Rupert Murdoch conceded defeat this week in his battle with Google and the Internet, an adversary even more powerful than the British government. Murdoch, uniquely among the world’s media magnates, decided two years ago to create a “paywall” for the London Times that could not be penetrated by Google and other “parasitic” search engines. In effect, the paper was cut off completely from the public Internet. As one of Murdoch’s newspaper managers later described this strategy: “Rupert didn’t just build a paywall; he circled it with barbed wire, dug a moat around it and put crocodiles in the moat.”
On Monday Murdoch relented. Times articles started reappearing in Google searches, although anyone wanting to read them still has to pay £1 for one day’s paper or £2 per week. Coincidentally, News Corp, Murdoch’s holding company, announced the departure of its chief digital officer, Jonathan Miller. And Murdoch himself stood down as chairman of Times Newspapers, the News Corp subsidiary that controls his upmarket British papers.
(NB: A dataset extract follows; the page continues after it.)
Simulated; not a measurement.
{"series": "Wet etching by HF, with 3 further water molecules: M(NH₂)₃–NHM(NH₂)₃", "what_changes": "the element M", "about": "These values are gathered from the members' own records, and the series may have further members that aren't given here. A pair of members is compared in the methods that have both. The methods disagree on it if two put it in opposite orders, each by more than any stated margin, and it's otherwise too close to tell if one is within that margin. Signs are counted likewise. A percentage is null where the mean size is within the margin. Agreement between methods doesn't show that they're right.", "quantities": [{"quantity": "the free-energy barrier at 25 °C, in kJ/mol, as the largest rise from the separate reactants, their complex or an intermediate", "methods_and_checks": ["Each cluster is a free molecule, whose name gives the bond that breaks after a dash, or as atoms 1 and 2 of its SMILES, and one step's rate isn't a film's etch rate. The functionals' values are def2-TZVPD single points by PySCF 2.15.1, in SMD water unless another continuum is named, on B3LYP-D4's structures, which a learned potential proposed, and with B3LYP-D4's vibrations. Any CCSD(T) is Psi4 1.11's DLPNO, with MP2's correction to the basis limit and ωB97M-V's solvation. The separate reactants are the cluster alone, and the etchant with its waters, each at 1 mol/L but for water, which is pure. These calculations missed their check against measurements. ωB97M-V's barriers are 14 kJ/mol (18%) off on average for molecules in water, and order 50 of 53 clearly different pairs rightly, but its differences are about as far off as the measured ones are large. Against films' etch rates it's 29 kJ/mol (31%) off for Si, Ge and their compounds, and 41 (51%) too low for metals' oxides. It orders only 25 of 35 clear pairs of films rightly, and wrongly makes nitride faster than silica in dilute HF, and Ge slower than Si in H₂O₂.", {"for": ["Ti(NH₂)₃–NHTi(NH₂)₃", "Hf(NH₂)₃–NHHf(NH₂)₃"], "about": "A metal starts with at most four neighbours here, fewer than it has in many solids, and so may react far more easily than its film. Its levels include its uptake of water, which is taken to be fast, so they aren't like for like with a nonmetal's. B3LYP-D4, which chose how much it takes up, binds each further ligand about 10 kJ/mol more weakly than ωB97M-V, so it may have too few."}], "members": [{"member": "Si(NH₂)₃–NHSi(NH₂)₃", "note": "Associative. The barrier starts from an adduct in which another NH₂ has taken a proton. That NH₃ would probably leave first, which the search didn't allow, so the barrier probably overstates how slowly the site reacts, and the highest level is the better guide. Its record lists a doubt.", "ωB97M-V": 53.4, "PBE0-D3(BJ)": 50.7, "r²SCAN-D4": 46.3, "LC-ωPBE-D3(BJ)": 49.5, "ωB97M-V in C-PCM": 59.4}, {"member": "Ti(NH₂)₃–NHTi(NH₂)₃", "note": "Binding first. The cluster's lowest form has N(Ti)(Ti) and NH₃(Ti) in place of the named form's NH(Ti)(Ti) and NH₂(Ti).", "ωB97M-V": 40.8, "PBE0-D3(BJ)": 40.8, "r²SCAN-D4": 39.5, "LC-ωPBE-D3(BJ)": 49.4, "ωB97M-V in C-PCM": 29.3}, {"member": "Hf(NH₂)₃–NHHf(NH₂)₃", "note": "Binding first.", "ωB97M-V": 48.2, "PBE0-D3(BJ)": 43.6, "r²SCAN-D4": 40.6, "LC-ωPBE-D3(BJ)": 53.6, "ωB97M-V in C-PCM": 56.7}], "agreement": {"margin": 4.0, "all methods": {"on_each_member's_sign": {"agree": 3, "disagree": 0}, "on_each_pair's_order": {"agree": 0, "disagree": 1, "too_close_to_tell": 2}}, "PBE0-D3(BJ) against ωB97M-V": {"on_each_member's_sign": {"agree": 3, "disagree": 0}, "on_each_pair's_order": {"agree": 2, "disagree": 0, "too_close_to_tell": 1}, "mean_difference": -2.43, "mean_absolute_difference_as_percent_of_the_mean_size": 5.1, "mean_absolute_difference_in_changes_between_members_as_percent_of_their_mean_size": 36.5}, "r²SCAN-D4 against ωB97M-V": {"on_each_member's_sign": {"agree": 3, "disagree": 0}, "on_each_pair's_order": {"agree": 2, "disagree": 0, "too_close_to_tell": 1}, "mean_difference": -5.33, "mean_absolute_difference_as_percent_of_the_mean_size": 11.2, "mean_absolute_difference_in_changes_between_members_as_percent_of_their_mean_size": 50.0}, "LC-ωPBE-D3(BJ) against ωB97M-V": {"on_each_member's_sign": {"agree": 3, "disagree": 0}, "on_each_pair's_order": {"agree": 1, "disagree": 1, "too_close_to_tell": 1}, "mean_difference": 3.37, "mean_absolute_difference_as_percent_of_the_mean_size": 12.6, "mean_absolute_difference_in_changes_between_members_as_percent_of_their_mean_size": 99.2}, "ωB97M-V in C-PCM against ωB97M-V": {"on_each_member's_sign": {"agree": 3, "disagree": 0}, "on_each_pair's_order": {"agree": 2, "disagree": 0, "too_close_to_tell": 1}, "mean_difference": 1.0, "mean_absolute_difference_as_percent_of_the_mean_size": 18.3, "mean_absolute_difference_in_changes_between_members_as_percent_of_their_mean_size": 158.7}}}, {"quantity": "the path's highest free energy above the separate reactants at 25 °C, in kJ/mol", "methods_and_checks": ["Each cluster is a free molecule, whose name gives the bond that breaks after a dash, or as atoms 1 and 2 of its SMILES, and one step's rate isn't a film's etch rate. The functionals' values are def2-TZVPD single points by PySCF 2.15.1, in SMD water unless another continuum is named, on B3LYP-D4's structures, which a learned potential proposed, and with B3LYP-D4's vibrations. Any CCSD(T) is Psi4 1.11's DLPNO, with MP2's correction to the basis limit and ωB97M-V's solvation. The separate reactants are the cluster alone, and the etchant with its waters, each at 1 mol/L but for water, which is pure. These calculations missed their check against measurements. ωB97M-V's barriers are 14 kJ/mol (18%) off on average for molecules in water, and order 50 of 53 clearly different pairs rightly, but its differences are about as far off as the measured ones are large. Against films' etch rates it's 29 kJ/mol (31%) off for Si, Ge and their compounds, and 41 (51%) too low for metals' oxides. It orders only 25 of 35 clear pairs of films rightly, and wrongly makes nitride faster than silica in dilute HF, and Ge slower than Si in H₂O₂.", {"for": ["Ti(NH₂)₃–NHTi(NH₂)₃", "Hf(NH₂)₃–NHHf(NH₂)₃"], "about": "A metal starts with at most four neighbours here, fewer than it has in many solids, and so may react far more easily than its film. Its levels include its uptake of water, which is taken to be fast, so they aren't like for like with a nonmetal's. B3LYP-D4, which chose how much it takes up, binds each further ligand about 10 kJ/mol more weakly than ωB97M-V, so it may have too few."}], "members": [{"member": "Si(NH₂)₃–NHSi(NH₂)₃", "ωB97M-V": 16.9, "PBE0-D3(BJ)": 14.1, "r²SCAN-D4": 10.9, "LC-ωPBE-D3(BJ)": 15.9, "ωB97M-V in C-PCM": 25.6}, {"member": "Ti(NH₂)₃–NHTi(NH₂)₃", "ωB97M-V": -376.5, "PBE0-D3(BJ)": -357.0, "r²SCAN-D4": -374.4, "LC-ωPBE-D3(BJ)": -409.6, "ωB97M-V in C-PCM": -351.4}, {"member": "Hf(NH₂)₃–NHHf(NH₂)₃", "ωB97M-V": -363.1, "PBE0-D3(BJ)": -348.5, "r²SCAN-D4": -370.4, "LC-ωPBE-D3(BJ)": -386.3, "ωB97M-V in C-PCM": -331.6}], "agreement": {"margin": 4.0, "all methods": {"on_each_member's_sign": {"agree": 3, "disagree": 0}, "on_each_pair's_order": {"agree": 2, "disagree": 0, "too_close_to_tell": 1}}, "PBE0-D3(BJ) against ωB97M-V": {"on_each_member's_sign": {"agree": 3, "disagree": 0}, "on_each_pair's_order": {"agree": 3, "disagree": 0}, "mean_difference": 10.4, "mean_absolute_difference_as_percent_of_the_mean_size": 4.9, "mean_absolute_difference_in_changes_between_members_as_percent_of_their_mean_size": 5.7}, "r²SCAN-D4 against ωB97M-V": {"on_each_member's_sign": {"agree": 3, "disagree": 0}, "on_each_pair's_order": {"agree": 2, "disagree": 0, "too_close_to_tell": 1}, "mean_difference": -3.73, "mean_absolute_difference_as_percent_of_the_mean_size": 2.0, "mean_absolute_difference_in_changes_between_members_as_percent_of_their_mean_size": 2.4}, "LC-ωPBE-D3(BJ) against ωB97M-V": {"on_each_member's_sign": {"agree": 3, "disagree": 0}, "on_each_pair's_order": {"agree": 3, "disagree": 0}, "mean_difference": -19.1, "mean_absolute_difference_as_percent_of_the_mean_size": 7.6, "mean_absolute_difference_in_changes_between_members_as_percent_of_their_mean_size": 8.2}, "ωB97M-V in C-PCM against ωB97M-V": {"on_each_member's_sign": {"agree": 3, "disagree": 0}, "on_each_pair's_order": {"agree": 3, "disagree": 0}, "mean_difference": 21.8, "mean_absolute_difference_as_percent_of_the_mean_size": 8.6, "mean_absolute_difference_in_changes_between_members_as_percent_of_their_mean_size": 5.8}}}, {"quantity": "the free energy of the whole reaction with the neutral reagent, between separate molecules with no explicit water at 25 °C, in kJ/mol", "methods_and_checks": ["Each cluster is a free molecule, whose name gives the bond that breaks after a dash, or as atoms 1 and 2 of its SMILES, and one step's rate isn't a film's etch rate. The functionals' values are def2-TZVPD single points by PySCF 2.15.1, in SMD water unless another continuum is named, on B3LYP-D4's structures, which a learned potential proposed, and with B3LYP-D4's vibrations. Any CCSD(T) is Psi4 1.11's DLPNO, with MP2's correction to the basis limit and ωB97M-V's solvation. The separate reactants are the cluster alone, and the etchant with its waters, each at 1 mol/L but for water, which is pure.", "Against eight measured equilibria, ωB97M-V's net reactions are 28 kJ/mol (109%) too favourable for the four in which HF replaces a borate's OH, and 6 (47%) off on average for the rest.", "Against the NBS tables (Wagman et al., J. Phys. Chem. Ref. Data 11, Suppl. 2, 1982), ωB97M-V in SMD hydrates a lone HF 14 kJ/mol (43%) too weakly, and a water 4 kJ/mol (16%) too strongly, which by itself makes the side with HF too high."], "members": [{"member": "Si(NH₂)₃–NHSi(NH₂)₃", "ωB97M-V": -89.8, "PBE0-D3(BJ)": -84.8, "r²SCAN-D4": -93.2, "LC-ωPBE-D3(BJ)": -85.2, "CCSD(T)": -87.9, "ωB97M-V in C-PCM": -91.3}, {"member": "Ti(NH₂)₃–NHTi(NH₂)₃", "ωB97M-V": -100.0, "PBE0-D3(BJ)": -91.4, "r²SCAN-D4": -94.9, "LC-ωPBE-D3(BJ)": -103.6, "CCSD(T)": -54.6, "ωB97M-V in C-PCM": -99.6}, {"member": "Hf(NH₂)₃–NHHf(NH₂)₃", "ωB97M-V": -117.2, "PBE0-D3(BJ)": -113.2, "r²SCAN-D4": -119.0, "LC-ωPBE-D3(BJ)": -120.9, "CCSD(T)": -110.4, "ωB97M-V in C-PCM": -110.5}], "agreement": {"margin": 4.0, "all methods": {"on_each_member's_sign": {"agree": 3, "disagree": 0}, "on_each_pair's_order": {"agree": 2, "disagree": 1}}, "PBE0-D3(BJ) against ωB97M-V": {"on_each_member's_sign": {"agree": 3, "disagree": 0}, "on_each_pair's_order": {"agree": 3, "disagree": 0}, "mean_difference": 5.87, "mean_absolute_difference_as_percent_of_the_mean_size": 5.7, "mean_absolute_difference_in_changes_between_members_as_percent_of_their_mean_size": 16.8}, "r²SCAN-D4 against ωB97M-V": {"on_each_member's_sign": {"agree": 3, "disagree": 0}, "on_each_pair's_order": {"agree": 2, "disagree": 0, "too_close_to_tell": 1}, "mean_difference": -0.0333, "mean_absolute_difference_as_percent_of_the_mean_size": 3.4, "mean_absolute_difference_in_changes_between_members_as_percent_of_their_mean_size": 31.0}, "LC-ωPBE-D3(BJ) against ωB97M-V": {"on_each_member's_sign": {"agree": 3, "disagree": 0}, "on_each_pair's_order": {"agree": 3, "disagree": 0}, "mean_difference": -0.9, "mean_absolute_difference_as_percent_of_the_mean_size": 3.9, "mean_absolute_difference_in_changes_between_members_as_percent_of_their_mean_size": 30.3}, "CCSD(T) against ωB97M-V": {"on_each_member's_sign": {"agree": 3, "disagree": 0}, "on_each_pair's_order": {"agree": 2, "disagree": 1}, "mean_difference": 18.0, "mean_absolute_difference_as_percent_of_the_mean_size": 17.6, "mean_absolute_difference_in_changes_between_members_as_percent_of_their_mean_size": 158.8}, "ωB97M-V in C-PCM against ωB97M-V": {"on_each_member's_sign": {"agree": 3, "disagree": 0}, "on_each_pair's_order": {"agree": 3, "disagree": 0}, "mean_difference": 1.87, "mean_absolute_difference_as_percent_of_the_mean_size": 2.8, "mean_absolute_difference_in_changes_between_members_as_percent_of_their_mean_size": 29.9}}}]}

Murdoch’s U-turn sends two interesting signals. The first, already much discussed, is about the disappointing results of this paywall experiment – just 131,000 subscribers after two years. The second is about Murdoch’s global empire and the future ownership of the Times. Having spent 20 years at the Times before leaving it six months ago, these signals sound to me like an SOS.
Murdoch’s papers, and the Times especially, are now caught in a perfect storm. Like all papers the world over, they are buffeted by technological transformation and recession. But they also face a third threat unique to News Corporation– the fallout from the phone-hacking scandal that has led to the arrest of several of Murdoch’s top British executives.
The hacking scandal has been hugely embarrassing and expensive, with legal costs estimated at $224 million in News Corp’s latest accounts. But much more important for the Murdoch papers not implicated, including the Times and the Wall Street Journal, is the scandal’s impact on News Corp’s business strategy – and its rationale for owning newspapers at all.